2. Are the reasons for exec()-ing the user job rather than fork()-ing the
following?:
- So that Condor 'knows' which process (PID) to send the Unix
control signals to cause the job to suspend, checkpoint or
vacate as necessary?
...and so I need to know what signals Condor will send to the user job -
trawling the manual seems to reveal the following:
- SIGUSR2:
cause a job in the Standard universe to checkpoint and then continue
executing.
- SIGTSTP (or the value of the KillSig ClassAd attribute):
cause a job in the Standard universe to try and gracefully shutdown
(i.e. checkpoint).
- SIGTERM (or the value of the KillSig ClassAd attribute):
cause a job in the Vanilla universe to try and gracefully shutdown,
i.e. normal Unix termination (noting that the program may catch
SIGTERM and try to clean up).
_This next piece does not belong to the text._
DFT results

Within DFT-PBEsol, the (100) surface plane of TaMnPt2 (I4/mmm) (3.9-Å-thick slab) is found to have an avg. NN distance r_NN of 2.667 angstrom, a slab thickness between the outermost nuclei of 2.445 angstrom and a shortest interatomic distance of 2.641 angstrom. The (001) surface plane of Te (Pm-3m) (6.5-Å-thick slab) was studied in DFT-r2SCAN, where its avg. NN distance r_NN equals 3.187 angstrom, its slab thickness between the outermost nuclei equals 3.218 angstrom and its shortest interatomic distance equals 3.187 angstrom. The (11-20) surface plane of Ir2CoZn (R3m) (8.1-Å-thick slab) was studied in DFT-PBEsol, where its avg. NN distance r_NN equals 2.498 angstrom, its slab thickness between the outermost nuclei equals 6.906 angstrom and its shortest interatomic distance equals 2.405 angstrom. Within DFT-r2SCAN, the (001) surface of CV2 (Pbcn) (10.0 Å film) is found to have an avg. NN distance r_NN of 1.981 angstrom, a slab thickness between the outermost nuclei of 8.447 angstrom and a shortest interatomic distance of 1.949 angstrom. The (10-10) surface plane of TiCu2 (P6/mmm) (10.9-Å-thick slab) was studied in DFT-r2SCAN, where its avg. NN distance r_NN equals 2.457 angstrom, its slab thickness between the outermost nuclei equals 9.688 angstrom and its shortest interatomic distance equals 2.420 angstrom. The (100) surface of Pd8As2P (C2/m) (13.5 Å film) was studied in DFT-r2SCAN, where its avg. NN distance r_NN equals 2.413 angstrom, its slab thickness between the outermost nuclei equals 12.23 angstrom and its shortest interatomic distance equals 2.223 angstrom. Within DFT-HSE06, the (11-20) surface plane of Sr2CdO3 (P-3m1) (10.6-Å-thick slab) is found to have an avg. NN distance r_NN of 2.337 angstrom, a slab thickness between the outermost nuclei of 9.026 angstrom and a shortest interatomic distance of 2.181 angstrom. Within HSE06+D3, a two-dimensional crystal of InSb3S6 (Cmc2_1) (2-layer) is found to have an avg. NN distance r_NN of 2.447 angstrom, a thickness between the outermost atoms of 13.18 angstrom and a mean interlayer spacing ⟨d⟩ of 7.104 angstrom. Within DFT-HSE06, the (11-20) surface plane of LaScO3 (P-6m2) (8.9-Å-thick slab) is found to have an avg. NN distance r_NN of 2.111 angstrom, a slab thickness between the outermost nuclei of 8.549 angstrom and a shortest interatomic distance of 1.895 angstrom. Within DFT-r2SCAN, the (100) surface plane of Si2CGe (Fmm2) (3.5-Å-thick slab) is found to have an avg. NN distance r_NN of 1.859 angstrom, a slab thickness between the outermost nuclei of 3.342 angstrom and a shortest interatomic distance of 1.801 angstrom. Within DFT-r2SCAN, the (11-20) surface of C40 VSi2 (P6222) (9.8 Å film) is found to have an avg. NN distance r_NN of 2.455 angstrom, a slab thickness between the outermost nuclei of 8.997 angstrom and a shortest interatomic distance of 2.396 angstrom. Within DFT-r2SCAN, the (100) surface plane of Ru2NiCuAl4 (I4mm) (10.0-Å-thick slab) is found to have an avg. NN distance r_NN of 2.496 angstrom, a slab thickness between the outermost nuclei of 8.266 angstrom and a shortest interatomic distance of 2.424 angstrom. A (10-10) film of TiCr2 (about 8 Å thick, with Mn for the outermost Cr) was studied in DFT-PBEsol, where its avg. NN distance r_NN equals 2.454 angstrom, its thickness between the outermost atoms equals 6.974 angstrom and its substituent–host NN distance in the slab equals 2.368 angstrom. Within DFT-HSE06, the (110) surface plane of CsInBr3 (Fm-3m) (12.1-Å-thick slab) is found to have an avg. NN distance r_NN of 2.957 angstrom, a slab thickness between the outermost nuclei of 11.63 angstrom and a shortest interatomic distance of 2.595 angstrom. The (010) surface plane of Pd2Se3 (Pbcn) (6.5-Å-thick slab) was studied in DFT-r2SCAN, where its avg. NN distance r_NN equals 2.447 angstrom, its slab thickness between the outermost nuclei equals 5.704 angstrom and its shortest interatomic distance equals 2.425 angstrom. The (001) surface plane of Ba2AgO4 (I4/mmm) (12.9-Å-thick slab) was studied in DFT-r2SCAN, where its avg. NN distance r_NN equals 2.236 angstrom, its slab thickness between the outermost nuclei equals 10.59 angstrom and its shortest interatomic distance equals 2.030 angstrom. Within r2SCAN+D3(BJ), a two-dimensional crystal of ZrVSnSe6 (Cm) (1 layer thick) is found to have an avg. NN distance r_NN of 2.598 angstrom, a thickness between the outermost atoms of 3.265 angstrom, a lattice parameter a of 3.649 angstrom and a lattice constant b of 19.44 angstrom. The (110) surface plane of Sr2MgBi2 (Cmc2_1) (18.8-Å-thick slab) was studied in DFT-HSE06, where its avg. NN distance r_NN equals 3.072 angstrom, its slab thickness between the outermost nuclei equals 18.14 angstrom and its shortest interatomic distance equals 2.837 angstrom. A film with its surfaces parallel to the (0001) planes of Zr2CuZn6 (roughly 11 angstroms thick, using the ordered phase's crystallographic axes, outermost zinc atoms replaced by magnesium) was studied in DFT-PBEsol, where its avg. NN distance r_NN equals 2.605 angstrom, its thickness between the outermost atoms equals 9.919 angstrom and its substituent–host NN distance in the slab equals 2.628 angstrom. The (0001) surface plane of NiGeO3 (R-3) (18.2-Å-thick slab) was studied in DFT-HSE06, where its avg. NN distance r_NN equals 1.887 angstrom, its slab thickness between the outermost nuclei equals 16.82 angstrom and its shortest interatomic distance equals 1.848 angstrom. The (100) surface plane of SrMg2PtGa (I4mm) (8.7-Å-thick slab) was studied in DFT-r2SCAN, where its avg. NN distance r_NN equals 2.687 angstrom, its slab thickness between the outermost nuclei equals 6.666 angstrom and its shortest interatomic distance equals 2.419 angstrom. A film with its surfaces parallel to the (100) planes of ScGeTe (roughly 10 angstroms thick, using the ordered phase's crystallographic axes, outermost tellurium atoms replaced by selenium) was studied in DFT-PBEsol, where its avg. NN distance r_NN equals 2.697 angstrom, its thickness between the outermost atoms equals 7.868 angstrom and its substituent–host NN distance in the slab equals 2.634 angstrom. Within DFT-HSE06, the (100) surface of In2Al3Sb5 (Imm2) (8.9 Å film) is found to have an avg. NN distance r_NN of 2.690 angstrom, a slab thickness between the outermost nuclei of 7.487 angstrom and a shortest interatomic distance of 2.646 angstrom. The (110) surface plane of LaSc2Ni (P4/mmm) (9.2-Å-thick slab) was studied in DFT-r2SCAN, where its avg. NN distance r_NN equals 2.672 angstrom, its slab thickness between the outermost nuclei equals 7.071 angstrom and its shortest interatomic distance equals 2.494 angstrom. The (11-20) surface plane of YAgSe2 (P-3m1) (4.0-Å-thick slab) was studied in DFT-HSE06, where its avg. NN distance r_NN equals 2.746 angstrom, its slab thickness between the outermost nuclei equals 2.564 angstrom and its shortest interatomic distance equals 2.735 angstrom. Within DFT-HSE06, the (101) surface plane of Hg2SiS4 (I-42m) (10.1-Å-thick slab) is found to have an avg. NN distance r_NN of 2.207 angstrom, a slab thickness between the outermost nuclei of 8.690 angstrom and a shortest interatomic distance of 2.102 angstrom. The (010) surface plane of Ni2AlP (P2_1/c) (10.9-Å-thick slab) was studied in DFT-r2SCAN, where its avg. NN distance r_NN equals 2.251 angstrom, its slab thickness between the outermost nuclei equals 10.42 angstrom and its shortest interatomic distance equals 2.143 angstrom. The (11-20) surface plane of Sc2N (R-3m) (4.8-Å-thick slab) was studied in DFT-r2SCAN, where its avg. NN distance r_NN equals 2.071 angstrom, its slab thickness between the outermost nuclei equals 3.279 angstrom and its shortest interatomic distance equals 2.007 angstrom. A film with its surfaces parallel to the (001) planes of ZrNb2Mo2 (roughly 9 angstroms thick, using the ordered phase's crystallographic axes, outermost molybdenum atoms replaced by chromium) was studied in DFT-PBEsol, where its avg. NN distance r_NN equals 2.641 angstrom, its thickness between the outermost atoms equals 7.055 angstrom and its substituent–host NN distance in the slab equals 2.510 angstrom. A film with its surfaces parallel to the (110) planes of Sc2PtSn (roughly 9 angstroms thick, using the ordered phase's crystallographic axes, outermost scandium atoms replaced by hafnium) was studied in DFT-PBEsol, where its avg. NN distance r_NN equals 2.774 angstrom, its thickness between the outermost atoms equals 7.569 angstrom and its substituent–host NN distance in the slab equals 2.674 angstrom. Within DFT-r2SCAN, the (100) surface of SrHfIr2Al (I-4m2) (12.7 Å film) is found to have an avg. NN distance r_NN of 2.684 angstrom, a slab thickness between the outermost nuclei of 10.73 angstrom and a shortest interatomic distance of 2.481 angstrom. Within DFT-r2SCAN, the (10-10) surface plane of HgBi2 (P-3m1) (15.6-Å-thick slab) is found to have an avg. NN distance r_NN of 3.013 angstrom, a slab thickness between the outermost nuclei of 13.82 angstrom and a shortest interatomic distance of 2.959 angstrom.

Is this also true for jobs in the other
non-Standard (Java, MPI, PVM and Scheduler) universes?
- SIGKILL:
kill (i.e. send the hard-kill signal to) the job, if the job takes too
long to gracefully shutdown or doesn't respond to the appropriate
signal.
...but what about when it suspends a user job? Does it send it a SIGSTOP?
Does it do anything else (as wel/instead of)?
...and similarly when it unsuspends a user job does it send a SIGCONT?
Does it do anything else (as well/instead of)?